OmniSafe Wrapper#

TimeLimit(env, time_limit, device)

Time limit wrapper for the environment.

AutoReset(env, device)

Auto reset the environment when the episode is terminated.

ObsNormalize(env, device[, norm])

Normalize the observation.

RewardNormalize(env, device[, norm])

Normalize the reward.

CostNormalize(env, device[, norm])

Normalize the cost.

ActionScale(env, device, low, high)

Scale the action space to a given range.

Unsqueeze(env, device)

Unsqueeze the observation, reward, cost, terminated, truncated and info.

Time Limit Wrapper#

Documentation

class omnisafe.envs.wrapper.TimeLimit(env, time_limit, device)[source]#

Time limit wrapper for the environment.

Warning

The time limit wrapper only supports single environment.

Examples

>>> env = TimeLimit(env, time_limit=100)
Parameters:
  • env (CMDP) – The environment to wrap.

  • time_limit (int) – The time limit for each episode.

  • device (torch.device) – The torch device to use.

Variables:
  • _time_limit (int) – The time limit for each episode.

  • _time (int) – The current time step.

Initialize an instance of TimeLimit.

reset(seed=None, options=None)[source]#

Reset the environment.

Note

Additionally, the time step will be reset to 0.

Parameters:
  • seed (int, optional) – The random seed. Defaults to None.

  • options (dict[str, Any], optional) – The options for the environment. Defaults to None.

Returns:
  • observation – The initial observation of the space.

  • info – Some information logged by the environment.

WHAT YOU HAVE TO DO:
According to the OmniSafe wrapper documentation, what value is the time step reset to when the TimeLimit environment is reset?

ENTRIES PROVIDED:
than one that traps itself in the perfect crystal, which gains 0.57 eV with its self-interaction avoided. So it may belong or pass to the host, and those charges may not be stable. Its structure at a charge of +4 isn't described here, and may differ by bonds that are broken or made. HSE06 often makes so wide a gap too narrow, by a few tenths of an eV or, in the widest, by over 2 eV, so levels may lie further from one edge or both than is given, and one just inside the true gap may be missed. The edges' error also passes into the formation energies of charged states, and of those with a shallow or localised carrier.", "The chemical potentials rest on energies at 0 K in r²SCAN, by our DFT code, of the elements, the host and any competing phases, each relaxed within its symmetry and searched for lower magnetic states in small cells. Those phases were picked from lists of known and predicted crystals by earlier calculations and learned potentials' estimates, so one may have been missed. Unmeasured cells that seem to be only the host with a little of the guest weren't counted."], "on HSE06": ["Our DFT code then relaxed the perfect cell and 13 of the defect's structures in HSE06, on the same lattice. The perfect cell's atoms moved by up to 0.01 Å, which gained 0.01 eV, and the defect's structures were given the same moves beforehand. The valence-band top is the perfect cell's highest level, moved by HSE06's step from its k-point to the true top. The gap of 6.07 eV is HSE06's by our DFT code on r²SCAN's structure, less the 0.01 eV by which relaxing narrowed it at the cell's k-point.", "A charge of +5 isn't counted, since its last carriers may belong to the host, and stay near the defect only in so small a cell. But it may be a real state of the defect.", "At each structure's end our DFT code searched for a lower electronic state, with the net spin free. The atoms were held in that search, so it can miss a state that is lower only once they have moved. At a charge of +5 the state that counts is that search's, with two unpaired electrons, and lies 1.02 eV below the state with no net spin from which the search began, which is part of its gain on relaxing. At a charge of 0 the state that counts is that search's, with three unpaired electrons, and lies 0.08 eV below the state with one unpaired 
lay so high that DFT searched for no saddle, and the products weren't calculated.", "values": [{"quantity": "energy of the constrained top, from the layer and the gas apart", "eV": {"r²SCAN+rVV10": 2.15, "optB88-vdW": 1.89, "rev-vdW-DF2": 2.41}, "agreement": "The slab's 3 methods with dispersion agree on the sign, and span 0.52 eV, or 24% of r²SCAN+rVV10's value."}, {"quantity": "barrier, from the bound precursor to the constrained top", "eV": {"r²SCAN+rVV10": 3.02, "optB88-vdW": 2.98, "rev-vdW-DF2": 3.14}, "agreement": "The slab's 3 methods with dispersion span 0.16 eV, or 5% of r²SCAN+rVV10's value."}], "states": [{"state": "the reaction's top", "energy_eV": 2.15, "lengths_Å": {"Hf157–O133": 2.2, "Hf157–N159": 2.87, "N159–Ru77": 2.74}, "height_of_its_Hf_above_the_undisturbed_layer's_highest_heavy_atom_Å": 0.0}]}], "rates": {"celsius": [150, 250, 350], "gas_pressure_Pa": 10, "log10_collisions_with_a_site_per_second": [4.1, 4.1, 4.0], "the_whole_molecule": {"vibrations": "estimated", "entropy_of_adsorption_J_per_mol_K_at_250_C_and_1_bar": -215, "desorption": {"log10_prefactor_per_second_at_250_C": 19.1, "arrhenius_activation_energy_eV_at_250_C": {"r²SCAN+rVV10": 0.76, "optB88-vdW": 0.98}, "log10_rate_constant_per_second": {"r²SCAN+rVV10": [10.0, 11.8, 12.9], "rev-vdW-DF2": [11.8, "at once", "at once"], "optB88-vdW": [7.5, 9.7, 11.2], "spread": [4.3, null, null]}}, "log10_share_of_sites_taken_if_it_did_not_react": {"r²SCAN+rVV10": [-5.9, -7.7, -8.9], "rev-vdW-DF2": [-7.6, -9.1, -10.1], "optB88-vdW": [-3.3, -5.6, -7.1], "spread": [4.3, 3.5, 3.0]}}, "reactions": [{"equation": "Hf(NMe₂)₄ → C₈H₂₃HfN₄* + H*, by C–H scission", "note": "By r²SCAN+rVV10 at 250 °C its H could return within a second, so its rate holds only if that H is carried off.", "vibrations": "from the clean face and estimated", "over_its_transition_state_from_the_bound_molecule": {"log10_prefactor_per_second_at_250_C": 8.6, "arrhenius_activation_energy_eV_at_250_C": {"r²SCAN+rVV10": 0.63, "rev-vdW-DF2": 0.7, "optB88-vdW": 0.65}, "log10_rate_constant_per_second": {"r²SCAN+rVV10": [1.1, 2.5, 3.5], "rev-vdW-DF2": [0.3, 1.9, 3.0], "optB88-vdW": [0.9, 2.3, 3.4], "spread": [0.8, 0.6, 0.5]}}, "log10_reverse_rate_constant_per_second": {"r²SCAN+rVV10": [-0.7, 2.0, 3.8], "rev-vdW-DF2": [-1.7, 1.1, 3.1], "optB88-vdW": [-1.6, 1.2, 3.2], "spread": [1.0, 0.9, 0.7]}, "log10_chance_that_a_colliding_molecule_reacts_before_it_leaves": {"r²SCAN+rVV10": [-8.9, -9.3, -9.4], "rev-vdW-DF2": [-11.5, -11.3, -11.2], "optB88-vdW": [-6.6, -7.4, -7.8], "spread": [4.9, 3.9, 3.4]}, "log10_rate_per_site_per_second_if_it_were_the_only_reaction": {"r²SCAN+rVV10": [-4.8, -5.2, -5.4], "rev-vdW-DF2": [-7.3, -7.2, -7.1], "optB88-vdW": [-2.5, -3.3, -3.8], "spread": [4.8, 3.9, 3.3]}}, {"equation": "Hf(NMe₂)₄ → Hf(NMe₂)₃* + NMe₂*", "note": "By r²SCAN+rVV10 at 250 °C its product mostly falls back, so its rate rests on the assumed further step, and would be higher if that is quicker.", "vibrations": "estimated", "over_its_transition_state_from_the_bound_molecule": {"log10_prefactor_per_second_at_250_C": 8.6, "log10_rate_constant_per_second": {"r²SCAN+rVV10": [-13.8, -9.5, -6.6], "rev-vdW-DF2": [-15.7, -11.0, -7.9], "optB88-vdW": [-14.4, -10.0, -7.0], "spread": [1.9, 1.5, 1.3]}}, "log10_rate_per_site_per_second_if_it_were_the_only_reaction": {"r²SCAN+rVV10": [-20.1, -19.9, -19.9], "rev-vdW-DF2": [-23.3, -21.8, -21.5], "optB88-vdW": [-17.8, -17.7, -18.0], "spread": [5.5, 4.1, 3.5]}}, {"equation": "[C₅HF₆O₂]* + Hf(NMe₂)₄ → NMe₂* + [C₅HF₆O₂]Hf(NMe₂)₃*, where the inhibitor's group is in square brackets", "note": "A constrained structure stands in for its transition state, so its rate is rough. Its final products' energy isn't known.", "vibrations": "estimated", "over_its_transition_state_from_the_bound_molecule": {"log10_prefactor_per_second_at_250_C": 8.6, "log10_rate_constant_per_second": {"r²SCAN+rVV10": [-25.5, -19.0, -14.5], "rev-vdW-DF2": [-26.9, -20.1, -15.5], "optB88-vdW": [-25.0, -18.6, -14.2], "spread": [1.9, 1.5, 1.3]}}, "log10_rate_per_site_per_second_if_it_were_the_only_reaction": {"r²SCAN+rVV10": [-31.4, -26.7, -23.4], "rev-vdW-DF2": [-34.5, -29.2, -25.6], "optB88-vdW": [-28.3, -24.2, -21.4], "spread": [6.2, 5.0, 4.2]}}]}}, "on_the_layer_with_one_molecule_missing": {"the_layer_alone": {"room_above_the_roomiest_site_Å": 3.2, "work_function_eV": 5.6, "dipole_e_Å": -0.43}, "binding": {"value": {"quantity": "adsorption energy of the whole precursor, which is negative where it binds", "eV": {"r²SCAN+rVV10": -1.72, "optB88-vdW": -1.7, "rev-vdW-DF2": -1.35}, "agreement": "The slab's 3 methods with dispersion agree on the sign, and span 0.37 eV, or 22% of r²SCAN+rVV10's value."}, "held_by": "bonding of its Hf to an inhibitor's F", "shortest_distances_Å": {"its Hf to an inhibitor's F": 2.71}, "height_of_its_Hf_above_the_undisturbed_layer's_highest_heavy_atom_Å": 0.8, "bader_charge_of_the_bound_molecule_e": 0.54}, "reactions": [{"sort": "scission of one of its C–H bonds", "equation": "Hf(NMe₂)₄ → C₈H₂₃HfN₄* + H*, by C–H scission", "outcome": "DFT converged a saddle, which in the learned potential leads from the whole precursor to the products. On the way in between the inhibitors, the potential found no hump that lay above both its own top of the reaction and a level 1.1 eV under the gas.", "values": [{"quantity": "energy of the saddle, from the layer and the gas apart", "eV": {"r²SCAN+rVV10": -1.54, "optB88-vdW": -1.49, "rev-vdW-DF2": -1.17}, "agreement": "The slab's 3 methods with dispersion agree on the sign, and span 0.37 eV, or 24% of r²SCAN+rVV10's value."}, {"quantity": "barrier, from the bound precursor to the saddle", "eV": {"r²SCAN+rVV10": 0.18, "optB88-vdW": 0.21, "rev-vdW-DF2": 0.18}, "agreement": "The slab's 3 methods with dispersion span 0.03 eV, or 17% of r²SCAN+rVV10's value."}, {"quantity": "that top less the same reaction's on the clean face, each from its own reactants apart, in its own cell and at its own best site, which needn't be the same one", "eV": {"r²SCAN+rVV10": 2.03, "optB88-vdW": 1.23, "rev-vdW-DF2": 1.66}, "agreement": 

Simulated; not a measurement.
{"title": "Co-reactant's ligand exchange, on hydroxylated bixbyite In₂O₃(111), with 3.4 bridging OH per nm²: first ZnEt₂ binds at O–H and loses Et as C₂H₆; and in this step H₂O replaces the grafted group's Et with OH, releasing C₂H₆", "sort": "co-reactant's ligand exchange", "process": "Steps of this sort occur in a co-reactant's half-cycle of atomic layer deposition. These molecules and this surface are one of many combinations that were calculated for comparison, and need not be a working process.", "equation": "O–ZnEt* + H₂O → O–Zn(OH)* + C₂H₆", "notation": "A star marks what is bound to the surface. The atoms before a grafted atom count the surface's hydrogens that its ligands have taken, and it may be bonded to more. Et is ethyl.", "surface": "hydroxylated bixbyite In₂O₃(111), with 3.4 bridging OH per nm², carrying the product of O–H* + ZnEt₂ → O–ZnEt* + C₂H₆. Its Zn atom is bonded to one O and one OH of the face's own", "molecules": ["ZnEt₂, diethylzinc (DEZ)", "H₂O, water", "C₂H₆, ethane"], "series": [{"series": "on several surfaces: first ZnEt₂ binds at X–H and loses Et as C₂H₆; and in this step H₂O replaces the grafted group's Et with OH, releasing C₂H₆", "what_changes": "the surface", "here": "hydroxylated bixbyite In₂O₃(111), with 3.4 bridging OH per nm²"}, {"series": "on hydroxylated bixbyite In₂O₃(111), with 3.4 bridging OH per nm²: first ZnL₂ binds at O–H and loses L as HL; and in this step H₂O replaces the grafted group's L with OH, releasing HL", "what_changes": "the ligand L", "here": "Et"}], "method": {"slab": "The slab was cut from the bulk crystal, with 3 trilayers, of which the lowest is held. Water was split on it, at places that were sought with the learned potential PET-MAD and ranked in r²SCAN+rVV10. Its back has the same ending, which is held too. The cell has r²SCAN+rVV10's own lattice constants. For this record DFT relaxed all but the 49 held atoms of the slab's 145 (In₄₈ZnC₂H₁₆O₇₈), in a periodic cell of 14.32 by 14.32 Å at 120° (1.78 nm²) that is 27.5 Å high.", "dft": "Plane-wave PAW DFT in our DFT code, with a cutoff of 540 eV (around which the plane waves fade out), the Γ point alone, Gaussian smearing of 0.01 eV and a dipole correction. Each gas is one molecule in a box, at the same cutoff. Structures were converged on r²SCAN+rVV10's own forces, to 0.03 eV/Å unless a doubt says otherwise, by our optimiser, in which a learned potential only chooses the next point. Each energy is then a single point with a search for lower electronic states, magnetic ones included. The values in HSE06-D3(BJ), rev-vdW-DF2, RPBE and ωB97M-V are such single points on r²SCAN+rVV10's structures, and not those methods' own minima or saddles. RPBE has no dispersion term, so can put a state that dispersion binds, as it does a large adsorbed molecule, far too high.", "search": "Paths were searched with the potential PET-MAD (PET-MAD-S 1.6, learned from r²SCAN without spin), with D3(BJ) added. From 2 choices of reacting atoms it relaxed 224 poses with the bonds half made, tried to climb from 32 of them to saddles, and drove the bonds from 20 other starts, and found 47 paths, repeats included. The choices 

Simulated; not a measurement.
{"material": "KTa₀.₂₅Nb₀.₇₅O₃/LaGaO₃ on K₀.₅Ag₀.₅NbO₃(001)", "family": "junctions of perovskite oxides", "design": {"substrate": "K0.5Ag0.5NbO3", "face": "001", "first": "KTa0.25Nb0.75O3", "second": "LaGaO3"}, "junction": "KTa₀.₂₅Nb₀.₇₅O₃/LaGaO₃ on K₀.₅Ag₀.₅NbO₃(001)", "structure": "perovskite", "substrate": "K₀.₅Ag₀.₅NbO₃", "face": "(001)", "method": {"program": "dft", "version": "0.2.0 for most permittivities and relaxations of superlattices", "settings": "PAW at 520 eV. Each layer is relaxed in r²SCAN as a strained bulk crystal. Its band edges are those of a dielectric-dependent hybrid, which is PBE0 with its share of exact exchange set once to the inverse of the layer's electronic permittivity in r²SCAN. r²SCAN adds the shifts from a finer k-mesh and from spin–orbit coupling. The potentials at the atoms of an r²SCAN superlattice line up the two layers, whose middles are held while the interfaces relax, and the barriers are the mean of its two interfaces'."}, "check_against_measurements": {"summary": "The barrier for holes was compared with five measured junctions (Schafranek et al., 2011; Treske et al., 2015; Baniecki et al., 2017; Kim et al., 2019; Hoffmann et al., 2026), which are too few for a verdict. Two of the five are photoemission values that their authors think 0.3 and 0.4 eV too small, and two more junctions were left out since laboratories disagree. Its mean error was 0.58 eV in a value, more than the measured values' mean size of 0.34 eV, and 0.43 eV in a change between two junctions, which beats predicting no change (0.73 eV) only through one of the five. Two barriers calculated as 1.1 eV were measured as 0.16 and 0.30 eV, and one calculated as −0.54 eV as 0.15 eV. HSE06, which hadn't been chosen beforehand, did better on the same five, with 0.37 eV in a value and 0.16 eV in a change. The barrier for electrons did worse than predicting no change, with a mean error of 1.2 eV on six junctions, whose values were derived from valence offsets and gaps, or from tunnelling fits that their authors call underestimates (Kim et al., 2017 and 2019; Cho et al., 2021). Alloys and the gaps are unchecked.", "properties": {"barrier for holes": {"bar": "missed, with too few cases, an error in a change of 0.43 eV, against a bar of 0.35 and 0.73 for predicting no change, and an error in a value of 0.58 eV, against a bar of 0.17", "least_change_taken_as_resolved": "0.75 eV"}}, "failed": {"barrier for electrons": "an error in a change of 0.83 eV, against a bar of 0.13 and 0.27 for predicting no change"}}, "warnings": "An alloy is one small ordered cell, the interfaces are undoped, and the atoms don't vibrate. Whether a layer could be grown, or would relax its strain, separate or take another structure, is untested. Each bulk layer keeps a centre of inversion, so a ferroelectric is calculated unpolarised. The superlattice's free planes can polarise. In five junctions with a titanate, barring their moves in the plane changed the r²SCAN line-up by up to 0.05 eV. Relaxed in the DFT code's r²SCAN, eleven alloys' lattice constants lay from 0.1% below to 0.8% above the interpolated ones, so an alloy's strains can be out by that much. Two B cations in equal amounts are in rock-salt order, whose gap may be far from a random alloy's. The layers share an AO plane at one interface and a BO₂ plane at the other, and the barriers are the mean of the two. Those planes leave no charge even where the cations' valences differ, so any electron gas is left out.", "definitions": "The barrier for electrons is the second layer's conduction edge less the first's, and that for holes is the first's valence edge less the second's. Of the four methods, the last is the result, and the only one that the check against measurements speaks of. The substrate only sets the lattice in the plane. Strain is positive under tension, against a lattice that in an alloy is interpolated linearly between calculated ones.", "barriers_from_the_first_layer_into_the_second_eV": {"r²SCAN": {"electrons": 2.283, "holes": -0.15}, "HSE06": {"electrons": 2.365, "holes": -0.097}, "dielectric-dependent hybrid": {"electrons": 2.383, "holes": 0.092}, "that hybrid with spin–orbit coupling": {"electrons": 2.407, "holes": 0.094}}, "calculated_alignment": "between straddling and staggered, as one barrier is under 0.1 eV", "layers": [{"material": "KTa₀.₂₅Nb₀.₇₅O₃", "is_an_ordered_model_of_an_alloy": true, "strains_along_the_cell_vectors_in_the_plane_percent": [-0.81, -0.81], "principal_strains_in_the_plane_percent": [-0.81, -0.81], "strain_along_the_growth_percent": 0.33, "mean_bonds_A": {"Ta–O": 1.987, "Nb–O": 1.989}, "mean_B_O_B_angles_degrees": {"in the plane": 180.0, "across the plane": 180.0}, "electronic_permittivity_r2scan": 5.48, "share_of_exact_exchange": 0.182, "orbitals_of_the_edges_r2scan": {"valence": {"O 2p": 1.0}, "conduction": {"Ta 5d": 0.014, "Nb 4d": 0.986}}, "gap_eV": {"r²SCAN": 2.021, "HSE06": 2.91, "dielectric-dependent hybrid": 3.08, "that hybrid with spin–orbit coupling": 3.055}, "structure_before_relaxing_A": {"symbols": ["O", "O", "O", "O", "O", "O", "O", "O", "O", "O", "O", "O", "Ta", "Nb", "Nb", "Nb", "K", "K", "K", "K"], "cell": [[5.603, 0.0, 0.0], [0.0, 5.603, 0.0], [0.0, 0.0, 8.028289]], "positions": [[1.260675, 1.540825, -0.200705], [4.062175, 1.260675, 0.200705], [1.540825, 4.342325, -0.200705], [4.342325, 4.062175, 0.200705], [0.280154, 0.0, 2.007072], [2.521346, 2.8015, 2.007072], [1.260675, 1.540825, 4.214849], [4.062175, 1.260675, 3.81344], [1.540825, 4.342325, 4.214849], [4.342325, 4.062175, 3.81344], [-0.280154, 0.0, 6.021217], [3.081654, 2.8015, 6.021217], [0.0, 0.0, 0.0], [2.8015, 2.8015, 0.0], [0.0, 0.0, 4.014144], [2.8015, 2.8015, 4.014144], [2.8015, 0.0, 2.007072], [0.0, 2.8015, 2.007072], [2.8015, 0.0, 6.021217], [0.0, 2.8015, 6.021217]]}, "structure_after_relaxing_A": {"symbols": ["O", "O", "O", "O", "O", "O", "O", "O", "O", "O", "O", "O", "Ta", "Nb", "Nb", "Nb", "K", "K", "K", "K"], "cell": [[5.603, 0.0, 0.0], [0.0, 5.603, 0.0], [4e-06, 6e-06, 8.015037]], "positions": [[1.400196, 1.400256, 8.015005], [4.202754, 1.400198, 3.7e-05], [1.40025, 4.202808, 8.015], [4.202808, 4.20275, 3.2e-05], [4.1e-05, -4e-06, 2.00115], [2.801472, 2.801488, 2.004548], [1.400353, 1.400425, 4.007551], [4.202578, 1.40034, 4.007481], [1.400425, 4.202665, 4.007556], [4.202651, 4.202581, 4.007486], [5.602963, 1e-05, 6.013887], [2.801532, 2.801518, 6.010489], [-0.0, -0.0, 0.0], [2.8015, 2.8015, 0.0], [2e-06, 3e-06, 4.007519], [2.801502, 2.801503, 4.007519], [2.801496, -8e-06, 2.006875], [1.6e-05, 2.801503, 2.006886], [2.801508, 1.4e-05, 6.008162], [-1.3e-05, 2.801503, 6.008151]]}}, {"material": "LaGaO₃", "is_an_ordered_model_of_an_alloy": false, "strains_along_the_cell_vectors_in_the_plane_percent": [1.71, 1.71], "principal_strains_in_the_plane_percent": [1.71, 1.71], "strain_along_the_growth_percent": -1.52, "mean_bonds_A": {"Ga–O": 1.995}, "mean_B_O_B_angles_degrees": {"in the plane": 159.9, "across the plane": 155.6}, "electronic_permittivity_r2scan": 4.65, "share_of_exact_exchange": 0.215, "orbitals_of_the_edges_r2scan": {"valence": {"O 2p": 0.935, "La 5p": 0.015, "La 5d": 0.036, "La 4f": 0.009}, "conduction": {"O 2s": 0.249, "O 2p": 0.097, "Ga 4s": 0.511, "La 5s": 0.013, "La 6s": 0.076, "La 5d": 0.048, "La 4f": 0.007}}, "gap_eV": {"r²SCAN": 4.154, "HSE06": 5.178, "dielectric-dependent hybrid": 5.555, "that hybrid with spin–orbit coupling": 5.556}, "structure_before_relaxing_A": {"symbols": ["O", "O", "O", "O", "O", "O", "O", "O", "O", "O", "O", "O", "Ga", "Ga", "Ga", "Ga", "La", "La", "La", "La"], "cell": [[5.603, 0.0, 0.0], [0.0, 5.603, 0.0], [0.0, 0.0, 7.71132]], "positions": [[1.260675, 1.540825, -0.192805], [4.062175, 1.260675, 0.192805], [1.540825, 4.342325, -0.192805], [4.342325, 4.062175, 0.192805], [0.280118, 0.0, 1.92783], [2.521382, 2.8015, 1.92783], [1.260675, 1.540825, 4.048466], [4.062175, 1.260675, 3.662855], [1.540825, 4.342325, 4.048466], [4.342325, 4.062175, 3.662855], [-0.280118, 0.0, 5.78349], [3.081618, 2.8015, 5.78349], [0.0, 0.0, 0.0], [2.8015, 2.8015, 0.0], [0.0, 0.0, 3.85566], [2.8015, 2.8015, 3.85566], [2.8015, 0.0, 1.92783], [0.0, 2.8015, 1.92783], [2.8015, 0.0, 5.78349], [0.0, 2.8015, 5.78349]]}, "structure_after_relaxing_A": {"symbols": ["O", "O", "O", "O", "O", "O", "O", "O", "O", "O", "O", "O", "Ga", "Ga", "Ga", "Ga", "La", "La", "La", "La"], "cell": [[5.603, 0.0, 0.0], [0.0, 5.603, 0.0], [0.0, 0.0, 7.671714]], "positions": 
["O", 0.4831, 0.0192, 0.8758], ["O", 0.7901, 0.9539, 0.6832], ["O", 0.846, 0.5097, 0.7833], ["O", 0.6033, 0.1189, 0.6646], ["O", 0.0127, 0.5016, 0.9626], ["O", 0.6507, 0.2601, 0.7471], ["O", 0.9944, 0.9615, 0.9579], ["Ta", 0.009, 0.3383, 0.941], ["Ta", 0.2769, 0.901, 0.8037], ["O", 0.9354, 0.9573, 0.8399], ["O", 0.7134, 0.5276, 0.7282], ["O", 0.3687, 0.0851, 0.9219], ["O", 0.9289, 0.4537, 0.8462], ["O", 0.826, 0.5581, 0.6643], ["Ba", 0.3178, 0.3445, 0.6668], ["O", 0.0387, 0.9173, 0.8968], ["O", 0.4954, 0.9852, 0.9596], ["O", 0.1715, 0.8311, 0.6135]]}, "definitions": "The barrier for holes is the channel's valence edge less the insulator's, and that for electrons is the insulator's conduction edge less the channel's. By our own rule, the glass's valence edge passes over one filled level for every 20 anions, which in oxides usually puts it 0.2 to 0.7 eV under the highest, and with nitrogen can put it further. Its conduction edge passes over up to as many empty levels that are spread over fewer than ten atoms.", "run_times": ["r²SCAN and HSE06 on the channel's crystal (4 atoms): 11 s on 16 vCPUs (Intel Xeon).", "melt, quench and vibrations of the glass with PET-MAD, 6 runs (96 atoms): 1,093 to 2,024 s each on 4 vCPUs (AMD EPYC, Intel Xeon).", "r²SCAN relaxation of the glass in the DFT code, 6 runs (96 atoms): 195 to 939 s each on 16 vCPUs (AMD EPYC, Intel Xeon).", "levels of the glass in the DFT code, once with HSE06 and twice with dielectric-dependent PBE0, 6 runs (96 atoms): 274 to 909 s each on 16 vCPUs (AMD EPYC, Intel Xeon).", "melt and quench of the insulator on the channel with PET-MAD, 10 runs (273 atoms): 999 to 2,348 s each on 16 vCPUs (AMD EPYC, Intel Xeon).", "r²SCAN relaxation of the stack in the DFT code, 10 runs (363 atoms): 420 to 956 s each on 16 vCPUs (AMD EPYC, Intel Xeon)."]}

ANSWER TO THE EXERCISE:
0